Loch, who four years ago at the age of 20 became the youngest ever luge gold medalist and has dominated the sport ever since, set a track record of 51.964 seconds and has a combined time of 1.44.149.
He leads Russian veteran Albert Demchenko (1.44.443) and two-time Olympic champion Armin Zoeggeler of Italy (1.44.893). Another German, Andi Langenhan, sits fourth.
"After the first run I was briefly annoyed with myself (for finishing second). There were two or three little mistakes and they weren't necessary but then I attacked in the second run," Loch told reporters.
"My first run wasn't that good, I made little mistakes, but the second was almost flawless," he said. "I'm very happy about the time and the speed."
Loch trailed Demchenko, competing in a record seventh Winter Games - a feat he shares with Japanese ski jumper Noriaki Kasai - after the opening run.

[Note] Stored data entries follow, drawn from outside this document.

Rough figures, taken from calculations and perturbed at random

Q: What does approximate HSE06 give for one Zr atom in place of a host Al atom and the B-on-Al substitution on neighbouring sites in w-AlN?
A: The position of the +1/0 level above the VBM is 4.38 eV.

Task: estimate the approximate HSE06 result for the 1NN complex of a single Ti atom replacing Zr with one Ge atom in place of a host Zr atom in monoclinic ZrO2 (P21/c).
Answer: transition level above valence band (+1/0) 0.47 eV

Q: What does approximate HSE06 give for Bi on the Si sublattice directly beside a single Si interstitial in diamond cubic Si?
A: The transition level above valence band (+3/+1) is 0.14 eV.

Task: estimate the approximate HSE06 result for Mg on Si's site next to Zr on Si's site in α-quartz SiO2 (remark: Mg_Si–Zr_Si(0) has rearranged away from the named sites; the host may rearrange around Mg_Si–Zr_Si(0)).
Answer: transition level above valence band (0/-2) 3.5 eV

Q: What does approximate HSE06 give for a single B atom replacing Si immediately neighbouring C at a site normally held by N in β-Si3N4?
A: The ε(0/-1) − E_V is 1.78 eV.

Task: estimate the approximate HSE06 result for La at an Al site beside a La_Al substitution in sapphire (Al2O3).
Answer: transition level above valence band (+2/+1) 0.69 eV

Task: estimate the approximate HSE06 result for the N_O-Ti_Hf pair in monoclinic HfO2.
Answer: transition level above valence band (+2/-1) 1.94 eV

Q: What does approximate HSE06 give for a nearest-neighbor pair of Sr in place of one Hf atom and a N_O substitution in Hf0.5Zr0.5O2 in hafnia's polar orthorhombic form, with Hf and Zr in alternate (001) planes?
A: The transition level above valence band (+1/0) is 1.84 eV.

Task: estimate the approximate HSE06 result for the O monovacancy paired with a vacant O site at nearest-neighbour distance in rhombohedral LaAlO3 (R-3c).
Answer: +2/+1 level relative to the VBM 3.7 eV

Rough figures, taken from calculations and perturbed at random

Crystal  Space group  System  Theory  Remark  Transition level above valence band (-4/-5) [eV]
HfO2  Pca21  Ti on Hf's site next to a vacancy of Hf  approximate HSE  Ti_Hf–v_Hf(-4) may not be converged; Ti_Hf–v_Hf(-5) may not be converged; Ti_Hf–v_Hf can rearrange into a lower defect  4.62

Rough figures, taken from calculations and perturbed at random

{"compound": "o-hafnium oxide", "space_group": "#29", "system": "nearest-neighbor C_O–C_O pair", "method": "approximate HSE06", "remark": "the host may rearrange around C_O–C_O(+6); C_O–C_O(+6) may not be converged; C_O–C_O(+4) may not be converged; a level of C_O–C_O may be missing", "ε(+6/+4) − Ev [eV]": 2.07}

But he improved considerably on his second trip down the 1,475 meters course, which drops 129.5m down floodlit 17 curves on the steep slopes above Rosa Khutor, to seize the advantage going into Sunday's final two runs.
"I'm really looking forward to the third run tomorrow," Loch said. "Whoever makes little mistakes has no chance.
"I'm very happy to be the first to start because I can set the benchmark and put pressure on the others."
If Demchenko, 42, and Zoeggeler, who turned 40 last month, can maintain their form on Sunday they will become the first medalists in luge aged 40 or over.
Demchenko, a silver medalist in Turin in 2006 and fourth in 2010, set the pace on the first run despite a slowish start.
Zoeggeler, Olympic champion in 2002 and 2006, is seeking a record sixth medal in luge and most medals in a specific event in any sport at the Winter Games with one silver (1998) and two bronze (1994 and 2010) also in his collection.